In this new body of work, floral arrangements – traditional forms of memento mori – allude to the brevity of life. The Victory Garden (2025) depicts an abundant bouquet of cut flowers with luscious, undulating loops of paint. Set against a foreboding, dark background, the work exudes a sense of melancholia. The title of the painting refers to vegetable, fruit and herb gardens planted at private residences and public parks to supply food to British citizens during both World Wars – a subtle allusion to the proximity of danger on home soil. 

Also reflecting on the imminent threat of war, The Day After (2025) is inspired by a photograph Woods took in front of Charleston in Sussex, UK, while reflecting on the conscientious objectors it housed during World War One. Bloomsbury group members Duncan Grant (1885–1978) and David Garnett (1892–1981) became agricultural laborers to avoid conscription, moving to Charleston in 1916 from London to work on a local farm.
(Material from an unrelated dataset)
["Hf", 0.247, 0.1677, 0.8167], ["O", 0.7315, 0.6685, 0.4867], ["O", 0.0082, 0.9752, 0.6773], ["O", 0.4179, 0.3936, 0.9821], ["O", 0.3954, 0.8301, 0.9863], ["Hf", 0.5768, 0.4917, 0.7305], ["O", 0.7589, 0.1241, 0.7321], ["O", 0.9475, 0.6933, 0.6847], ["O", 0.5216, 0.6359, 0.763], ["Hf", 0.1034, 0.3273, 0.7551], ["O", 0.883, 0.6546, 0.9435], ["Hf", 0.0023, 0.6476, 0.8903], ["O", 0.6127, 0.1222, 0.4569], ["Hf", 0.8042, 0.1061, 0.7952], ["Hf", 0.7726, 0.2565, 0.9202], ["O", 0.1966, 0.2169, 0.4902], ["Hf", 0.276, 0.5956, 0.7053], ["Hf", 0.5776, 0.2949, 0.8216], ["O", 0.7915, 0.4289, 0.5485], ["O", 0.4441, 0.9341, 0.5884], ["O", 0.0882, 0.722, 0.9472], ["O", 0.5829, 0.6763, 0.976], ["O", 0.8021, 0.7813, 0.559], ["O", 0.2098, 0.5991, 0.6468], ["O", 0.418, 0.7999, 0.8309], ["O", 0.7208, 0.8493, 0.9132], ["O", 0.516, 0.0764, 0.6549], ["O", 0.2349, 0.8389, 0.6318], ["Hf", 0.5155, 0.6406, 0.8282], ["O", 0.8564, 0.8711, 0.4658], ["O", 0.0149, 0.8288, 0.5946], ["Hf", 0.9336, 0.5387, 0.7193], ["O", 0.2789, 0.8345, 0.4777], ["O", 0.6167, 0.0984, 0.8009], ["O", 0.8472, 0.3308, 0.9805], ["O", 0.8085, 0.2633, 0.6088], ["O", 0.9489, 0.5351, 0.4909], ["O", 0.5651, 0.6304, 0.8921], ["La", 0.7643, 0.7455, 0.6377], ["Hf", 0.7061, 0.6857, 0.9287], ["O", 0.255, 0.6622, 0.7735], ["O", 0.3613, 0.3795, 0.4578], ["O", 0.7912, 0.0804, 0.9493], ["O", 0.8484, 0.3809, 0.878], ["O", 0.2017, 0.0234, 0.5588], ["O", 0.659, 0.7652, 0.8204], ["O", 0.225, 0.3772, 0.803], ["O", 0.6726, 0.464, 0.9463], ["O", 0.5141, 0.903, 0.7651], ["O", 0.3467, 0.9895, 0.719], ["Hf", 0.1611, 0.1159, 0.9355], ["O", 0.8974, 0.878, 0.9738], ["Hf", 0.4735, 0.1651, 0.9002], ["Hf", 0.7244, 0.2569, 0.5502], ["Hf", 0.0851, 0.1616, 0.5375], ["O", 0.7622, 0.9646, 0.8408], ["O", 0.4797, 0.3583, 0.885], ["O", 0.5459, 0.3173, 0.7564], ["O", 0.37, 0.7637, 0.7066], ["Hf", 0.859, 0.9507, 0.5612], ["O", 0.8007, 0.5727, 0.6057], ["Hf", 0.8112, 0.4641, 0.814], ["O", 0.4199, 0.1931, 0.8337], ["O", 0.8787, 0.1519, 0.8734], ["O", 0.0455, 0.214, 0.8084], ["O", 0.3503, 0.1923, 0.949], ["O", 0.7784, 0.2656, 0.4875]]}, "definitions": "The barrier for holes is the channel's valence edge less the insulator's, and that for electrons is the insulator's conduction edge less the channel's. By our own rule, the glass's valence edge passes over one filled level for every 20 anions, which in oxides usually puts it 0.2 to 0.7 eV under the highest, and with nitrogen can put it further. Its conduction edge passes over up to as many empty levels that are spread over fewer than ten atoms.", "run_times": ["r²SCAN and HSE06 on the channel's crystal in our DFT code (8 atoms): 120 s on 16 vCPUs (Intel Xeon).", "melt, quench and vibrations of the glass with PET-MAD, 6 runs (106 atoms): 1,339 to 1,938 s each on 4 vCPUs (AMD EPYC).", "r²SCAN relaxation of the glass in our DFT code, 6 runs (106 atoms): 173 to 441 s each on 16 vCPUs (AMD EPYC, Intel Xeon).", "levels of the glass in our DFT code, once with HSE06 and twice with dielectric-dependent PBE0, 6 runs (106 atoms): 516 to 2,639 s each on 16 vCPUs (AMD EPYC, Intel Xeon).", "melt and quench of the insulator on the channel with PET-MAD, 10 runs (216 atoms): 539 to 1,127 s each on 16 vCPUs (AMD EPYC, Intel Xeon).", "r²SCAN relaxation of the stack in our DFT code, 10 runs (216 atoms): 195 to 488 s each on 16 vCPUs (AMD EPYC, Intel Xeon)."]}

Lofty plants threaten to encroach the building by smothering one of its windows, acknowledging the house’s historical role as a place of refuge. 

Many of the works in this exhibition are connected by Woods’ interest in the symbolic and material qualities of glass. The largest painting in the show, Under The Dome (2024), captures a spiral staircase surrounded by towering vegetation in the iconic Temperate House at Kew Gardens, London. The Victorian glasshouse provides a sanctuary for some of the world’s rarest and most threatened plants. Woods became fascinated by this manmade ecosystem and how it protects flora that would otherwise perish in the UK's cold climate. Here, the elaborate glass structure becomes a metaphor for the thin veneer between life and death. 

This fascination with closed environments continues in Valley Forge (2024), which is based on a photograph Woods took at The Huntington’s Botanical Gardens in Los Angeles. Inspired by the 1972 sci-fi movie Silent Running, Woods depicts lush tropical plants with a glass dome looming in the background. In the film, the spaceship Valley Forge is part of a fleet that travels into deep space to protect what little remains of the Earth’s ecosystem. Each ship carries geodesic greenhouses containing a forest or desert biome, which the crews are instructed to preserve for their eventual return to Earth. Reflecting on the future of the planet, this painting resonates in the context of the global climate crisis. 

Other paintings in the show manifest Woods’ love of Venice – another environment on the brink of collapse due to global warming – and its historic relationship with glass. The city’s dense urban landscape often gives way to buildings that are only visible by their façades along the canal, with windows lining its labyrinthine streets providing snippets of secluded interiors. Woods’ depictions of vibrant panes of Murano glass, rendered here with translucent washes of paint, speaks to her interest in the boundaries between public and private spaces.

In A Kinder Time, Woods’ paintings oscillate between the extremes of life and death, inside and outside, and the seen and unseen. The artist says that still life allows her to “use beauty to show and articulate fear”. In this exhibition, Woods pushes our interpretation of what the genre can be and in turn reveals the intricacies of what it means to be human.

Stephen Friedman Gallery, New York presents 'A Kinder Time', an exhibition of new paintings by British artist Clare Woods. This marks her first solo show with the gallery.